In my newest work, Disguises, begun in 2007, my fascination with how people present themselves continues. I have begun a new series of large drawings using photographs I took of children wearing costumes at Halloween, at costume contests, and at home playing with their costume boxes. I am most interested in what children will spontaneously choose from their costume boxes, without any help from parents, and the costumes older children will create by themselves. Concealment and display, beauty and strength, heroism and aggression, creativity and conformism- through costume children can experiment with different types of adult identity and power, explore traditional and contemporary masculinity and femininity, and imagine how it would feel to be someone or something different. Masks add a layer of mystery to some of the portraits.
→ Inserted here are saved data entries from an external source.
# Output of a DFT surrogate for possibly hypothetical materials

crystal, space group, system, functional, remark, result
a-La0.72Zr0.28O1.11N0.35, -, -, ML-r2SCAN+rVV10, a learned potential made the glass, formation energy -3.15 eV per atom
"β-Ga2O3/β-Ga0.5Al1.5O3, strained to β-AlIn0.25Ga0.75O3 (−201)", -, -, an ML model of a dielectric-dependent hybrid with spin–orbit coupling, this method failed a lab check, conduction band offset of β-Al1.5Ga0.5O3 with respect to β-Ga2O3 1.22 eV
Pd6BiSb2, P-62m, (10-10) surface, ML-RPBE, -, E_ads(S) from RPBE -0.50 eV
a-Ge23Te62Se15 (at.%), -, -, ML-r2SCAN+rVV10, a learned potential made the glass, tensile modulus 18.6 GPa
(100)-oriented Ag5 O4 Te1 V1 surface, P4/nmm, from the bulk band edges, ML-r²SCAN, -, ionisation energy 5.06 eV
amorphous As59Mg25Ti16 oxide, -, -, ML-r²SCAN, a learned potential made the glass, formation energy -2.34 eV per atom
WIr3 on ZnTe(110), -, -, ML-r2SCAN with HSE06 band edges, this method failed a lab check, electron injection barrier 1.03 eV
C1 Co1 La2, Immm, -, ML-r²SCAN, -, average linear thermal expansion coefficient at 300 K 7.8 ×10⁻⁶ K⁻¹
Mg1 Mo1 O6 Te1, P1, -, ML-r2SCAN and r2SCAN+rVV10, -, optical dielectric constant 4.36
a-As33Sb19Te15Se33 (at.%), -, -, ML-HSE, a learned potential made the glass, estimated band gap E_g excluding band-tail states 1.69 eV
Bi12 Hf1 O20, P1, at a temperature of 300 K, ML-r²SCAN, -, isotopically pure lattice thermal conductivity 0.92 W m⁻¹ K⁻¹
a-H51Si49 (2.102 g/cm3), -, -, ML-r2SCAN+rVV10, a learned potential made the glass, formation energy 0.21 eV per atom
Mg3Zn3Se2S2O2, Immm, "(001) surface, from the bulk band edges", ML-r²SCAN, -, ionisation energy 5.65 eV
Fe8 Mn1 O16 Zn3, P-4m2, -, ML-r2SCAN+U, -, effective mass of holes 2.26 m0
Al7 As5 P2, Pnma, -, "ML-HSE06, on the structure from r2SCAN", -, high-frequency dielectric constant (HSE06) 7.79
Cl2 Li5 P1 S4, Amm2, -, ML-HSE, -, optical dielectric constant 3.26
BeCoAsS, R3m, (11-20) surface, ML-r²SCAN, -, ionisation energy 5.18 eV
Cs2 Nb2 S4 Se7 V3, C2, at a temperature of 300 K, ML-r2SCAN+rVV10, -, isotopically pure lattice thermal conductivity 1.29 W m⁻¹ K⁻¹
Au1 Ir2 Te4, C2/c, -, ML-r2SCAN+rVV10, -, ΔH_f -0.18 eV per atom
(011)-oriented Co5 Mg1 Sc6 surface, Immm, -, ML-r²SCAN, -, surface energy σ 1.65 J m-2
Cl1 Ga1 O2 Sr1, C2/m, -, ML-r²SCAN, -, ΔH_f -2.55 eV per atom
(010)-oriented Os1 Rh1 surface, Pnma, -, ML-r²SCAN, -, electron work function 5.01 eV
MnNiP, P-62m, "neutral P vacancy, P-rich", ML-r²SCAN, -, formation energy 2.06 eV
Cu5Se4, P63/mmc, (0001) surface, ML-r²SCAN, -, surface energy σ 0.25 J m-2
(201)-oriented Ca1 O9 Si4 surface, C2, -, ML-r²SCAN, -, surface energy σ 1.40 J m-2
a-(SiO2)0.533(CaO)0.356(Al2O3)0.111, -, -, ML-r²SCAN, a learned potential made the glass, static relative permittivity ε_r 7.6
amorphous In55W26Ga19 oxide, -, -, ML-r2SCAN+rVV10, a learned potential made the glass, tensile modulus 83 GPa
Ba1 Ge4 Ni28 Y24 Zn7, R-3m, -, ML-r²SCAN, -, G 36.3 GPa
(101)-oriented F5 Na2 Sc1 surface, C2/c, -, ML-r²SCAN, -, surface energy σ 0.43 J m-2
"Ga0.875In0.125As/Al0.875In0.125Sb, strained to GaSb (110)", -, -, ML-HSE06 with spin–orbit coupling, this method failed a lab check, valence band offset of In0.125Ga0.875As with respect to In0.125Al0.875Sb -0.08 eV
"ZrO2/crystalline Ag3Ti interface, with 2 interfacial O atoms per nm²", -, -, ML-r²SCAN, a learned potential made the glass; this method failed a lab check, "effective gate work function φ_m,eff 3.99 eV"
Sr2Cu3Zn5, Ibam, (010) surface, ML-r²SCAN, -, surface energy σ 0.87 J m-2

Estimates, from a fitted model

compound | ML-estimated room-temperature thermal conductivity [W/mK]
TlGa2InS2Se3, 0.65
Mn2NbCrSe3O12, 1.63
AgLaTe2 (R-3m), 0.93
Mo3Cl4O7, 2.59
Zr0.89Y0.11O1.926, 2.72
AlZn3BMo2O12, 2.02
Mn3B4S12, 3.78
HfZr2S6, 5.5
SmNiSb, 2.80
In0.94B0.06N, 27.1
Ba4La5ErSnO11, 1.24
Sn4Bi2Te7, 0.65
Y2MgS4, 3.39
Zn3Si2Te6, 2.13
CaGeP2, 7.3
Al0.95Ga0.05As, 30.3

# Surrogate-model predictions for possibly hypothetical materials (not calculations)

ML-r2SCAN meta-GGA gives the (010) TiHfO4 surface in C2/c a surface energy σ of 1.0 J/m².
ML-r2SCAN meta-GGA predicts that the (-111) In3Al3Ba2Te6S4 surface in P-1 has a surface energy σ of 0.3 J/m².
ML-r2SCAN meta-GGA gives the (0001) Mo3Si2 surface in P-3m1 a surface energy σ of 2.3 J/m².
ML-r2SCAN meta-GGA predicts that the (010) VScB4 surface in Cm has a surface energy σ of 3.3 J/m².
formula	space group	functional	Im ε_inter at ħω = 1.5 eV
monoclinic Ba5Pt	Cm	ML-DFT-r2SCAN	15.4
Sc11Ga4CoNi9	Amm2	ML-DFT-r2SCAN	23.2
tetragonal SrRhPdSi2	I-4m2	ML-DFT-r2SCAN	14.9
tetragonal NiRh2Mo	I-4m2	ML-DFT-r2SCAN	44.0
tetragonal Au4In3	I4/mmm	ML-DFT-r2SCAN	34.5
Pt15GaSn4	R-3m	ML-DFT-r2SCAN	33.1
hexagonal Dy2Co12P7	P-6	ML-DFT-r2SCAN	25.6
orthorhombic Ba2Cu3Ge5	Ibam	ML-DFT-r2SCAN	18.1
HfTa2Mn9	R-3m	ML-DFT-r2SCAN	33.8
monoclinic Pd4Zn5Al	C2/m	ML-DFT-r2SCAN	11.4
hexagonal BaAl6Pd15Au2	P-6	ML-DFT-r2SCAN	24.1
cubic ScAgAuZn	F-43m	ML-DFT-r2SCAN	11.9
Y7Al	Fm-3m	ML-DFT-r2SCAN	24.2
monoclinic La6InSiAsSe3	Pm	ML-r²SCAN+rVV10	9.2
tetragonal HoAuP2	P4/nmm	ML-DFT-r2SCAN	14.1
monoclinic Y8Pd2In	C2/m	ML-DFT-r2SCAN	23.5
Estimates, from a fitted model

# ML-estimated energy of formation [eV/atom]; ML-estimated rigidity modulus [GPa]; ML-estimated bulk modulus [GPa]; ML-estimated average volume per atom [Å^3]
InN<sub>3</sub> is 0.51, 25, 54, 14.39
MgAl<sub>2</sub> is -0.04, 28, 62, 18.66
IrRuO<sub>4</sub> is -0.98, 100, 294, 10.56
ScP5O14 is -2.63, 33, 39.9, 13.30
Hg<sub>2</sub>PdBr<sub>6</sub> (Fm-3m, no. 225) is -0.54, 7.2, 16.2, 30.2
CeOs is -0.30, 31, 119, 21.6
Ca<sub>2</sub>Mg<sub>0.5</sub>Co<sub>0.5</sub>WO<sub>6</sub> is -2.79, 71, 144, 11.62
Ba2SiH2O5 is -2.71, 27, 60, 13.88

Estimates, from a fitted model

In the case of NiVSb, the room-temperature ML-estimated thermal conductivity κ is 4.3 W/(m K). In the case of NaBiSeO, the room-temperature ML-estimated thermal conductivity κ is 1.3 W/(m K).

Ta4CN3 (Pm-3m) | ML-DFT-r2SCAN | reflectance at 550 nm 90.2 %
HfHgIn2 (P4/mmm) | ML-DFT-r2SCAN | reflectance at 550 nm 61.3 %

Values estimated by a neural network for known or invented materials (not simulated directly).

When Ba3SrInBr9Cl2 (P1) is calculated with ML-HSE06, the predicted E_gap is 4.00 eV.
We ran ML-r2SCAN on Ti5As3 (P63/mcm) and found that its free-carrier plasma frequency is 2.40 eV.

The portraits are drawn in artist's colored pencil on Strathmore 500 bristol board.
In The Thayer Street Project, a portrait series which I started in 2004, my subjects were teenagers and college student posed in front of their favorite shop or restaurant on Thayer Street, the busy commercial street near Brown University in Providence, Rhode Island. I had teenagers at the time and was fascinated with how teens present themselves to the world through their choices of clothes, hair color, make-up, and jewelry. I viewed their dress, in some cases, as costume, and their poses sometimes part of an image which they were projecting. Their faces suggest potential, introspection, vulnerability, independence, and mystery. I approached each portrait with a desire to know the model as well as I could through the hours I spent drawings them, and to present a view of our time: the fashions, buildings, signage, advertisements, shop windows, cars, street furniture, posters, and other evocative aspects of the Thayer Street scene.
Each portrait in The Thayer Street Project measures about 23" by 29". I used artist's colored pencils on Strathmore 500 bristol board.